$200 Million Caltrain train control project shows signs of project failure

At the February Caltrain board meeting, the staff report on CBOSS positive train control showed strong signs of a failing project.

The signs of a project at high risk presented at board at meeting included:

  • a slipped schedule through the end of 2016 (from an original delivery date in 2015 that was still hoped for in September)
  • the custom software deliverables required for the project are consistently late and problematic
  • the contractor has been under-delivering on a continual basis
  • the federal acceptance requirements to define a completed project are still not complete, and continue to shift
  • staff will return with a proposal to continue funding the project through the coming year
  • the federal deadline for positive train control, originally set for last year, has been extended to 2018 at the earliest so there is not an immediate legal requirement to deliver

(Positive Train Control systems are intended to automatically avoid collisions; a federal mandate was imposed after a deadly crash in 2008 between a Metrolink passenger train and Union Pacific Freight Train; but passenger rail systems had been lagging in implementation and congress granted an exception).

Part of the underlying problem may be organizational transition with the technology vendor. CBOSS is built on top of GE Signalling’s ITCS product.  GE Signalling was purchased last year by Alstom (a French company), one of the biggest players in the worldwide rail signalling market, with a strong market presence with an alternative technology, ERTMS.  Given the organizational change at the vendor, ITCS may no longer be a strategic priority (or there may be other post-acquisition staffing issues).

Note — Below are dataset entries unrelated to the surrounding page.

Calculated properties

We ran Boltzmann equation in r2SCAN on wurtzite-derived zinc antimony nitride and found that its share of the lattice thermal conductivity that is tunnelling between modes at 300 K by the Boltzmann equation in r2SCAN is 0.56 %, its ratio of the best direction's lattice thermal conductivity to the worst's at 300 K by the Boltzmann equation in r2SCAN is 1.36, its lattice thermal conductivity in its worst direction at 300 K by the Boltzmann equation in r2SCAN is 31.20 W/(m K), its mean width of the phonons, as a share of their frequency, at 300 K by the Boltzmann equation in r2SCAN is 0.78 % and its mean lattice thermal conductivity in r2SCAN at 300 K is 36.6 W/(m K).
We ran Boltzmann equation in r2SCAN on Nd2Ta2O7Cl2 (C2/m) and found that its share of the lattice thermal conductivity that is tunnelling between modes at 300 K by the Boltzmann equation in r2SCAN is 5.20 %, its ratio of the lattice thermal conductivity in r2SCAN at 300 K in the best direction to that in the worst is 2.89, its lattice thermal conductivity in r2SCAN at 300 K in the worst direction is 3.74 W/(m K), its mean width of the phonons, as a share of their frequency, in r2SCAN at 300 K is 1.7 % and its mean lattice thermal conductivity at 300 K by the Boltzmann equation in r2SCAN is 6.41 W/(m K).
As measured, BiSiTe3 (R-3) has a thermal conductivity of 1.01 W/(m K) (polycrystal, 310 K, less the electrons' part). We ran Boltzmann equation in r2SCAN+rVV10 on trigonal BiSiTe3 (P-31m) and found that its share of the lattice thermal conductivity that is tunnelling between modes at 300 K by the Boltzmann equation in r2SCAN is 3.16 %, its ratio of the best direction's lattice thermal conductivity to the worst's at 300 K by the Boltzmann equation in r2SCAN is 3.15, its lattice thermal conductivity in its worst direction at 300 K by the Boltzmann equation in r2SCAN is 0.94 W/(m K), its mean width of the phonons, as a share of their frequency, at 300 K by the Boltzmann equation in r2SCAN is 1.40 % and its mean lattice thermal conductivity at 300 K by the Boltzmann equation in r2SCAN is 2.29 W/(m K).
When langasite-type STGS is calculated with Boltzmann equation in r2SCAN, the share of the lattice thermal conductivity that is tunnelling between modes at 300 K by the Boltzmann equation in r2SCAN is 26.17 %, the ratio of the best direction's lattice thermal conductivity to the worst's at 300 K by the Boltzmann equation in r2SCAN is 1.66, the lattice thermal conductivity in its worst direction at 300 K by the Boltzmann equation in r2SCAN is 1.44 W/(m K), the mean width of the phonons, as a share of their frequency, at 300 K by the Boltzmann equation in r2SCAN is 2.88 % and the mean lattice thermal conductivity in r2SCAN at 300 K is 1.76 W/(m K).
When pyrite-type MgSe2 is calculated with Boltzmann equation in r2SCAN+rVV10, the share of the lattice thermal conductivity that is tunnelling between modes at 300 K by the Boltzmann equation in r2SCAN is 2.00 %, the ratio of the best direction's lattice thermal conductivity to the worst's at 300 K by the Boltzmann equation in r2SCAN is 1.00, the lattice thermal conductivity in its worst direction at 300 K by the Boltzmann equation in r2SCAN is 7.39 W/(m K), the mean width of the phonons, as a share of their frequency, at 300 K by the Boltzmann equation in r2SCAN is 1.10 % and the mean lattice thermal conductivity at 300 K by the Boltzmann equation in r2SCAN is 7.39 W/(m K).
We ran Boltzmann equation in r2SCAN on Hf2(CN2)N2 (P-3m1) and found that its share of the lattice thermal conductivity that is tunnelling between modes at 300 K by the Boltzmann equation in r2SCAN is 5.75 %, its ratio of the best direction's lattice thermal conductivity to the worst's at 300 K by the Boltzmann equation in r2SCAN is 1.24, its lattice thermal conductivity in its worst direction at 300 K by the Boltzmann equation in r2SCAN is 3.11 W/(m K), its mean width of the phonons, as a share of their frequency, at 300 K by the Boltzmann equation in r2SCAN is 3.62 % and its mean lattice thermal conductivity in r2SCAN at 300 K is 3.59 W/(m K).
As measured, Cu2SiS3 (Cc) has a thermal conductivity of 1.2 W/(m K) (low-temperature allotrope, polycrystal, 298 K). When monoclinic Cu2SiS3 is calculated with Boltzmann equation in r2SCAN, the share of the lattice thermal conductivity that is tunnelling between modes at 300 K by the Boltzmann equation in r2SCAN is 3.42 %, the ratio of the best direction's lattice thermal conductivity to the worst's at 300 K by the Boltzmann equation in r2SCAN is 1.20, the lattice thermal conductivity in its worst direction at 300 K by the Boltzmann equation in r2SCAN is 4.23 W/(m K), the mean width of the phonons, as a share of their frequency, at 300 K by the Boltzmann equation in r2SCAN is 3.80 % and the mean lattice thermal conductivity in r2SCAN at 300 K is 4.54 W/(m K).
We ran Boltzmann equation in r2SCAN+rVV10 on chalcopyrite BeSiSb2 (I-42d) and found that its share of the lattice thermal conductivity that is tunnelling between modes at 300 K by the Boltzmann equation in r2SCAN is 0.16 %, its ratio of the best direction's lattice thermal conductivity to the worst's at 300 K by the Boltzmann equation in r2SCAN is 1.07, its lattice thermal conductivity in its worst direction at 300 K by the Boltzmann equation in r2SCAN is 77.02 W/(m K), its mean width of the phonons, as a share of their frequency, at 300 K by the Boltzmann equation in r2SCAN is 0.15 % and its mean lattice thermal conductivity at 300 K by the Boltzmann equation in r2SCAN is 80.38 W/(m K).
We ran Boltzmann equation in r2SCAN on trigonal Pt2InSe3 (P-3m1) and found that its share of the lattice thermal conductivity that is tunnelling between modes at 300 K by the Boltzmann equation in r2SCAN is 6.68 % and its mean width of the phonons, as a share of their frequency, at 300 K by the Boltzmann equation in r2SCAN is 1.55 %.
We ran Boltzmann equation in r2SCAN on orthorhombic La3FeO6 (Cmc21) and found that its share of the lattice thermal conductivity that is tunnelling between modes at 300 K by the Boltzmann equation in r2SCAN is 11.91 % and its mean width of the phonons, as a share of their frequency, at 300 K by the Boltzmann equation in r2SCAN is 2.58 %.
We ran Boltzmann equation in r2SCAN+rVV10 on rhombohedral TiGeO3 (R-3) and found that its share of the lattice thermal conductivity that is tunnelling between modes at 300 K by the Boltzmann equation in r2SCAN is 3.33 %, its mean width of the phonons, as a share of their frequency, at 300 K by the Boltzmann equation in r2SCAN is 3.27 % and its mean lattice thermal conductivity at 300 K by the Boltzmann equation in r2SCAN is 11.86 W/(m K).
When tetragonal hafnium germanate (I41/a) is calculated with Boltzmann equation in r2SCAN, the share of the lattice thermal conductivity that is tunnelling between modes at 300 K by the Boltzmann equation in r2SCAN is 2.99 %, the ratio of the best direction's lattice thermal conductivity to the worst's at 300 K by the Boltzmann equation in r2SCAN is 1.42, the lattice thermal conductivity in its worst direction at 300 K by the Boltzmann equation in r2SCAN is 9.72 W/(m K), the mean width of the phonons, as a share of their frequency, at 300 K by the Boltzmann equation in r2SCAN is 1.08 % and the mean lattice thermal conductivity in r2SCAN at 300 K is 12.5 W/(m K).
When orthorhombic Cd4TeS3 (Pmn21) is calculated with Boltzmann equation in r2SCAN+rVV10, the share of the lattice thermal conductivity that is tunnelling between modes at 300 K by the Boltzmann equation in r2SCAN is 2.86 %, the ratio of the best direction's lattice thermal conductivity to the worst's at 300 K by the Boltzmann equation in r2SCAN is 1.21, the lattice thermal conductivity in its worst direction at 300 K by the Boltzmann equation in r2SCAN is 3.49 W/(m K), the mean width of the phonons, as a share of their frequency, at 300 K by the Boltzmann equation in r2SCAN is 1.44 % and the mean lattice thermal conductivity at 300 K by the Boltzmann equation in r2SCAN is 3.81 W/(m K).
We ran Boltzmann equation in r2SCAN on Ag2ZnSnTe4 (I-4) and found that its share of the lattice thermal conductivity that is tunnelling between modes at 300 K by the Boltzmann equation in r2SCAN is 4.71 %, its ratio of the best direction's lattice thermal conductivity to the worst's at 300 K by the Boltzmann equation in r2SCAN is 1.02, its lattice thermal conductivity in r2SCAN at 300 K in the worst direction is 1.66 W/(m K), its mean width of the phonons, as a share of their frequency, at 300 K by the Boltzmann equation in r2SCAN is 3.85 % and its mean lattice thermal conductivity at 300 K by the Boltzmann equation in r2SCAN is 1.69 W/(m K).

It’s clear based on results that the teams working on the technology aren’t delivering.

So far, Caltrain has spent $230 million on the project.   Forging ahead with a troubled custom technology project, with underperforming developers and contractors, chasing changing federal requirements, may be a recipe for throwing good money after bad. (Attentive observers had been predicting trouble since the early days of the project).

Since teams on a lagging project are often tempted to believe that one more round of work will fix the problems, it may be time for Caltrain to bring in expert reviewers to evaluate the state of the project and assessing whether it is worth continuing in its current form.

The Caltrain-High Speed Rail Compatibility blog suggests that since the High Speed Rail project needs positive train control, and needs to operate on the Peninsula corridor along with other services including Freight and Amtrak, it might make sense to stop the current project and shift to the technology that HSR will need?


Caltrain staff assert that Caltrain needs to run trains much closer together than HSR, so it has different technical requirements. However, Clem Tiller provides this example of an ERTMS system running  trains 110 seconds apart at 200 km/h (125 mph), almost ten years ago.

Given the signs of a project at high risk, it seems time to get a second opinion on what to do next before spending more money on the current approach.